What does this mean for me? No emails. No blogging. No work in my office. No laundry. No cleaning. Will I cook? Maybe. Will I clean up after cooking? Maybe.

And my husband? He won't do yard work, rake leaves, clean out the garage, etc. Will he water the plants? Possibly...if they really need watering. But basically, he won't be working either.

As I said, most of our Sabbath time will occur on Sundays, starting with church. After church, we'll have lunch with the kids and grandbabies and then, who knows? Maybe a walk in the woods or an afternoon of playing cards. Maybe we'll have dinner with friends. Or we'll watch a Hallmark movie marathon. Or nap. It won't really matter, as long as we are relaxing.

Why do I think this is important? Well, for one thing, God tells us in His Word to do this. But it goes beyond that. I have not researched this, but I have a strong suspicion that the rise in stress-related conditions started within a few years of America ridding itself of the Blue Laws. Remember them? Because businesses were not permitted to be open on Sundays, life was different. People spent Sundays with their families... and not at soccer games or at the mall. They shared Sunday dinners with Grandma or they went on picnics. Life slowed down for one day every week.

Then the Blue Laws were repealed and our frantic, busy pace seeped into our Sundays, making them a day just like all the rest. And no one seemed to notice how this was affecting our marriages and families and... our health!

Bill and I started The Sabbath Experiment on Saturday. Plans to do this on Sunday were averted because we received sad news about the deaths of two friends, so we chose to take Saturday off and revisit some places we used to enjoy. We spent time walking hand-in-hand in the Wildflower Reserve in Clinton, PA and ate breakfast at a familiar haunt from our dating years. We visited my late husband's grave and drove by our deceased friends' homes.
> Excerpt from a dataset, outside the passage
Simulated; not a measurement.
{"formula": "KNaSmTaO5", "space_group": "P4/nmm", "property": "point defect", "of": {"defect": "K vacancy"}, "method": {"name": "HSE06 supercell at one k-point, with the atoms held where r²SCAN left them after a search in PBEsol, and corrected for its size", "program": "VASP 6.6.1, with our DFT code for the band gap and the permittivities, and pydefect 0.10.1 for the correction", "known_error": "This sort of defect wasn't checked systematically, but donors' levels deeper than 0.1 eV were 0.3 eV from measured ones on average, and anion vacancies' 0.5 eV; it binds localised holes less deeply than our study in r²SCAN, by up to 2 eV in the widest gaps."}, "notes": ["Charges from +1 to −1 were calculated, in a supercell of 72 atoms whose images lie 11.4 Å apart. There, at one mean-value k-point, away from Γ, VASP relaxed five defect structures with PBEsol, and then, with r²SCAN, the best at each charge that the defect held. A relaxation stops, often at its first step in the second functional, once it is predicted to gain under 4 meV more in the first or 8 meV in the second, and that gain is counted. One that runs out of steps may have up to 50 meV left. The size correction (after Kumagai and Oba) uses a static permittivity of 12.2 to 12.8 by axis.", "In such a compound of Ta, HSE06's gap may be too wide as well as too narrow, and the levels' depths err with it.", "The remaining notes are on the crystal's structure and ground state.", "Sm is calculated as trivalent, with its 4f electrons held in the core, so their moment and levels are left out. Its PAW file is pslibrary's, regenerated with an added f projector that was set by agreement with VASP.", "Sm's empty 4f level may really lie below the conduction band, and narrow the gap.", "The gap in r²SCAN is usually too narrow, unless a real 4f level lies inside it.", "The ground state's values with spin–orbit coupling are our DFT code's without it, plus the changes that VASP finds in r²SCAN, since our DFT code can't add it with our PAW files that hold 4f electrons in the core."], "caution": "Some of these results are doubtful; see the notes after them.", "structure": {"origin_choice": 2, "cell": {"a": 5.691, "c": 8.226}, "sites": [["K", "2a", 0.75, 0.25, 0], ["Na", "2c", 0.25, 0.25, 0.2411], ["Sm", "2b", 0.75, 0.25, 0.5], ["Ta", "2c", 0.25, 0.25, 0.7407], ["O", "2c", 0.25, 0.25, 0.9649], ["O", "8j", 0.0187, 0.0187, 0.6693]], "relaxed_in": "r²SCAN", "starting_structure": "a calculated one from the Materials Project"}, "values": {"host_band_gap_eV": 5.08, "stable_charges": [0, -1], "further_charges_may_be_stable": true, "transition_levels": [{"charges": "0/-1", "above_valence_band_eV": 0.68, "below_conduction_band_eV": 4.39}]}, "ground_state": {"method": "r²SCAN", "program": "our DFT code", "energy_above_hull_meV_per_atom": 0, "magnetic_order_without_4f_moments": "none"}, "notes_on_the_results": {"notes": ["VASP then ran HSE06 on two of the defect's structures and on the perfect cell, with the atoms held. Those are the states that were stable in r²SCAN or might become so, and the hybrid hasn't tested any other charge. The valence-band top is the perfect cell's highest level, moved by r²SCAN's step from its k-point to the true top, and the gap of 5.1 eV is HSE06's by our DFT code. These values leave out spin–orbit coupling, which hardly changes the ground state's gap. The 4f electrons of Sm are held in the core, so any band edge, level or trapping that they would bring is left out.", "As the Fermi level rises through the gap, the defect's charge goes from 0 to −1. (0/−1) lies 0.68 eV above the valence-band top and 4.39 eV below the conduction-band bottom. No positive state was found to be stable in the gap (but no starting structure put a second hole into the first one's distortion).", "Counting from the valence-band top, the study from r²SCAN's energies, in the same gap, has (0/−1) at 1.14 eV. That study's energy at a charge of 0 isn't plain r²SCAN's, whose self-interaction tends to spread a carrier. The trapped hole's energy is taken from its orbital, as calculated in the same structure without that carrier.", "At a charge of −1, its 12 nearest O (at first 2.86 to 3.39 Å away) move about 0.05 Å outwards, and its 4 nearest Na (at first 3.47 Å away) move about 0.1 Å inwards. At a charge of 0, with one unpaired electron and 89% of the atoms' spin on two O, its 12 nearest O (at first 2.86 to 3.39 Å away) move by up to 0.2 Å outwards and 0.1 Å inwards, and its 4 nearest Na (at first 3.47 Å away) move about 0.1 Å inwards.", "With self-interaction taken out, the study in r²SCAN traps a hole 1.14 eV from the valence-band top, at a charge of 0. Methods can differ by half an eV or more on such a carrier, even on one structure.", "The study in r²SCAN has these doubts, which the hybrid hasn't tested. With the Fermi level at the valence-band top, Na on K's site and a distant vacancy of Na together cost 1.7 eV less, so there this vacancy may turn into such a pair."]}, "run_times": {"this_property": ["Our DFT code, r²SCAN single point (18 atoms, 36 k-points): 11 s on 4 vCPUs (Intel Xeon).", "Our DFT code, HSE06 single point (18 atoms, 32 k-points): 41 s on 16 vCPUs (Intel Xeon).", "Our DFT code, r²SCAN single point with band energies (18 atoms, 64 k-points, bands at 4 k-points): 17 s on 4 vCPUs (Intel Xeon).", "Our DFT code, r²SCAN DFPT Γ-point phonons, permittivity and Born charges with their ground state (18 atoms, 36 k-points): 3.5 min on 16 vCPUs (AMD EPYC).", "pydefect, finite-size charge corrections, 12 runs: 2 to 3 s each on 4 vCPUs, summing to 26 s.", "Its runs, timed or not, include those on the perfect crystal, and the semilocal search for the defect's structures."]}}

We honored memories. 

We bought fresh produce from a local farm market and, once home, cooked a simple dinner, eating in the living room as we watched a movie. It was a bittersweet day, but a relaxing one. I am, understandably, quite sad about the loss of my friends. But burying myself in work would not have made anything any easier. Spending the time with my husband (and best friend) did.

Was it hard for me not to check on work when I got home? Absolutely. I am not predicting an easy transition for either of us. However, I believe the dividends we reap will be well worth it.

My challenge to you... for your emotional, physical and spiritual health... is to follow suit. See where The Sabbath Experiment takes you. And then let me know how it has changed your life. For me, I am expecting great results.